Directions for this task: Decide whether each of these statements agrees with the FAQ on the Watershed Rights Conference, replying yes or no and quoting the exact words of the FAQ that settle it: (a) The conference already has a date and a location. (b) CELDF will be leading the main training session. (c) The gathering is meant only for practitioners who already know the topic.

Passage for review section start

Watershed Rights Conference – FAQ’s

Watershed Rights Conference – FAQ’s

So…why is there no date or location set yet?

Put simply, because we don’t have enough data yet to determine either of those variables. One of the main goals of the conference is to have a broad impact–to spread the word about the rights of nature movement and why a rights-based approach is so critical to as many folks as possible. So with a humble nod to the Lean Startup approach, we’re launching the conference with a Minimum Viable Product (MVP)–a webpage, a film, a rough agenda, and a commitment to make it happen. The hope is that the MVP generates enough interest and email signups that we can then gather data about where we’re drawing from the most, when would be the best time to host the conference, and what new rights of nature project(s) we might kick-off as a result.

OK, you want to have an impact–what kind of impact?

Good question. The other reason we’re gathering data about location is that in the experience of the Community Environmental Legal Defense Fund (CELDF), the organization that will be leading the main training session, the most effective way to build momentuum is for a particular group of people in a particular location to be working to protect a particular area or prevent a specific form of pollution. Our hope is to spark at least one new local movement coming out of the conference, likely in the place where the event is ultimately hosted. Sure posts on social media are important, but our goal is to channel the excitement coming out of the conference into actual, local organizing that leads to the passage of a Rights of Nature law in a new town or county.

Who is your target audience?

While some conferences are for practitioners already in the know about a given topic, this gathering is meant not only for those folks but perhaps more importantly for people who aren’t involved in the rights of nature movement but who want to learn more. It’s really for anyone who cares about the natural world and is frustrated by the fact that the environment is in worse shape now than it was 40 years ago when the landmark federal legislation was passed.

Isn’t advocating legal rights for nonhuman entities a bridge too far? Aren’t we better off working existing channels to protect the environment?

Yeah, I was waiting for that question. There are probably a bajillion different ways of answering that objection, but for purposes of an FAQ let’s distill them into three different kinds answers: an emotional one; a philosophical one; and a technical (legal) one.

The emotional argument says that advocating for better environmental regulations–or better enforcement of the ones we already have–is akin to the early opponents of the abolitionist movement who argued that the better way to improve treatment of slaves wasn’t to abolish slavery but rather to enact better laws to protect slaves from excessively cruel treatment. Whether we want to admit it or not, we have enslaved the natural world to our current system of economics, justifying and legalizing the endless extraction of resources in the name of progress and production. From such a position of subjugation, the environment will never stand a chance against the forces behind our systems of politics and economics. So as long as we continue to allow the environment to be enslaved in this manner, we’re just polishing the brass on the Titanic. Environmental laws will remain mere window dressing that do little more than keep environmentalists busy pushing paper and canvassing for signatures. Indeed, as one commentator has ruefully acknowledged, “The only thing environmental laws regulate are environmentalists.”

Passage for review section end
Dataset records section start

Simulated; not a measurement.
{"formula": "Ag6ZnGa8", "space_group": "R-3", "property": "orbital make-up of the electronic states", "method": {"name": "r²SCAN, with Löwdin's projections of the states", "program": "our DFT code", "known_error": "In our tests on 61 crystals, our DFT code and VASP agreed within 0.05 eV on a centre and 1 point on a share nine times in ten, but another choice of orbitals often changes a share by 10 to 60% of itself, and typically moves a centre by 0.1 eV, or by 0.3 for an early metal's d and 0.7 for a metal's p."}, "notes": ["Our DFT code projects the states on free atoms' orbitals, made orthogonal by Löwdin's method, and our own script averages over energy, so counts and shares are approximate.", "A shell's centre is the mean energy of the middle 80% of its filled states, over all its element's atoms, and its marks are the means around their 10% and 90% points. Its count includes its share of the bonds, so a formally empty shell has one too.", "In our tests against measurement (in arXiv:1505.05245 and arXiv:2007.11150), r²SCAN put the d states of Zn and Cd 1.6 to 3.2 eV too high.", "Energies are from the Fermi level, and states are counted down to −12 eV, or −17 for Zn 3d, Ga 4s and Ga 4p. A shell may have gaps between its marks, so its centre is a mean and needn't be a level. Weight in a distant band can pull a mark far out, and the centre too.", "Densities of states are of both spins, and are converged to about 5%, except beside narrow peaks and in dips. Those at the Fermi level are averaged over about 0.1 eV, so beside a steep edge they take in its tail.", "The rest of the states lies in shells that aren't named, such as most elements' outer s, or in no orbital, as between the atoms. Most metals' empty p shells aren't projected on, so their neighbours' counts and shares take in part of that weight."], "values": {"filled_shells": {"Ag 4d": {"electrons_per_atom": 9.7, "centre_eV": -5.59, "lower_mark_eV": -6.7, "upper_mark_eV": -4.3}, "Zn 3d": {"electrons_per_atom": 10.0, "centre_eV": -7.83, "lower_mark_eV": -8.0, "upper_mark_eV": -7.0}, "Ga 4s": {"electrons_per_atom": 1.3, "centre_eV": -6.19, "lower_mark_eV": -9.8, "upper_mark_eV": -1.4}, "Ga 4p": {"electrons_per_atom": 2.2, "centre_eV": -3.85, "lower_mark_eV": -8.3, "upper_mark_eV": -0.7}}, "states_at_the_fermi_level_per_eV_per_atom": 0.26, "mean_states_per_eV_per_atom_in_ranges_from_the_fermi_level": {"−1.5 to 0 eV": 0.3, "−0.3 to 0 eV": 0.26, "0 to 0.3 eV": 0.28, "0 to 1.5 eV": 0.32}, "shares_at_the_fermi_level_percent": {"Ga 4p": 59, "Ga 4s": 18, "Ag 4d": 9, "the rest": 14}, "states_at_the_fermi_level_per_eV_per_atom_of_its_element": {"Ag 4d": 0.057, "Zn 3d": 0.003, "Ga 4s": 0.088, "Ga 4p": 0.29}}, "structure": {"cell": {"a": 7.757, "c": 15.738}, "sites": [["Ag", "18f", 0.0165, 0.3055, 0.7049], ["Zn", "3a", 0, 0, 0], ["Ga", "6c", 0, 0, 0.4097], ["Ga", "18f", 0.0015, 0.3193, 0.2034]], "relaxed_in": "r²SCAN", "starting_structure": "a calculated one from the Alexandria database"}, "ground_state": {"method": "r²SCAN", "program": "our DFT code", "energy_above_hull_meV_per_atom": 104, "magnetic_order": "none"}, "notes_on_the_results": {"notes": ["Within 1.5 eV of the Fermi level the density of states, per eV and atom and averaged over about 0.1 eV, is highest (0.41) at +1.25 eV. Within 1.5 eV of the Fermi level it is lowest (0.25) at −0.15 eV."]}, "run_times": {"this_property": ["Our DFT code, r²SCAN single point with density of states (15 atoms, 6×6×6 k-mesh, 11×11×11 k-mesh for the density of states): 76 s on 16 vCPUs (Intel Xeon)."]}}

Dataset records section end
Dataset records section start

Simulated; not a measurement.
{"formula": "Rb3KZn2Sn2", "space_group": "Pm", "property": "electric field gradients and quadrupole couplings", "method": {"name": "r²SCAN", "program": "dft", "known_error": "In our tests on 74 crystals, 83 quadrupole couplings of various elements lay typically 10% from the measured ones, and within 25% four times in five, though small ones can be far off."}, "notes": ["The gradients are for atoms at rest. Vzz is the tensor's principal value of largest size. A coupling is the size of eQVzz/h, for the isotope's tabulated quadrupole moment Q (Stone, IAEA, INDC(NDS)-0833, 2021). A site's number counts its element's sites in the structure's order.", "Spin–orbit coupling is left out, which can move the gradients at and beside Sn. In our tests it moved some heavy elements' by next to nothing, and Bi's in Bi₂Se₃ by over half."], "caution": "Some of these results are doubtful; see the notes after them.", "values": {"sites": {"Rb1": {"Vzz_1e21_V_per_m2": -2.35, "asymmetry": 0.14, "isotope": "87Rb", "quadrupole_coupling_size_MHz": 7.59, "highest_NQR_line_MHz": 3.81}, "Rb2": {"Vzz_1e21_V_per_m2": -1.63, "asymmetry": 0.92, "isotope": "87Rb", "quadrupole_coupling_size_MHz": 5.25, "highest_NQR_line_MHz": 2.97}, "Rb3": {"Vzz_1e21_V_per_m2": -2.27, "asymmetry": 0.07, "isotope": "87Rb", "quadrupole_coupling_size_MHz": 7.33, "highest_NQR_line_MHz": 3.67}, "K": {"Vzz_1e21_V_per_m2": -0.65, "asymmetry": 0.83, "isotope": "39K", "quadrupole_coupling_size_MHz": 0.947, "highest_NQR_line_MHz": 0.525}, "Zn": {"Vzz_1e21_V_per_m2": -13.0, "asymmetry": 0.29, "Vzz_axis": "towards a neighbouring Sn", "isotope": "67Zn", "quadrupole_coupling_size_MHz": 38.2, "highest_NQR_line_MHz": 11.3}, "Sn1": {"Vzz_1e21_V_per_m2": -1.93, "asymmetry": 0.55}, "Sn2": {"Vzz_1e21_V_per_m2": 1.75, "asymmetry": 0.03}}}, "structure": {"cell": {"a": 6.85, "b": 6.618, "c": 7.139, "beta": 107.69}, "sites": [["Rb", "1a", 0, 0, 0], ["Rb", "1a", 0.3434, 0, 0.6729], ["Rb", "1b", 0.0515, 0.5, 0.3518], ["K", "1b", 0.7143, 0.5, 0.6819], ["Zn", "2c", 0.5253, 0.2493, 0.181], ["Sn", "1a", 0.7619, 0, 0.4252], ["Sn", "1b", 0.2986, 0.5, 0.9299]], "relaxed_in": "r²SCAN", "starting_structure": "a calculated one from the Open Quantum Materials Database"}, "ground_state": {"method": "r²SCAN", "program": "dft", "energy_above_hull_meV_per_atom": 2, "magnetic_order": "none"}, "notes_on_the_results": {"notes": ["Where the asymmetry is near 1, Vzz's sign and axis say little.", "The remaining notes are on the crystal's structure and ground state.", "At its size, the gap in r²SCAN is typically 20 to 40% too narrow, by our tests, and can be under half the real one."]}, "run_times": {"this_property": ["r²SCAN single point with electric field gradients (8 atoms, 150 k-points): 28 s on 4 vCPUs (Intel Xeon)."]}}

Dataset records section end

Response box:
(a) No: "we don’t have enough data yet to determine either of those variables".
(b) Yes: "the Community Environmental Legal Defense Fund (CELDF), the organization that will be leading the main training session".
(c) No: "this gathering is meant not only for those folks but perhaps more importantly for people who aren’t involved in the rights of nature movement but who want to learn more".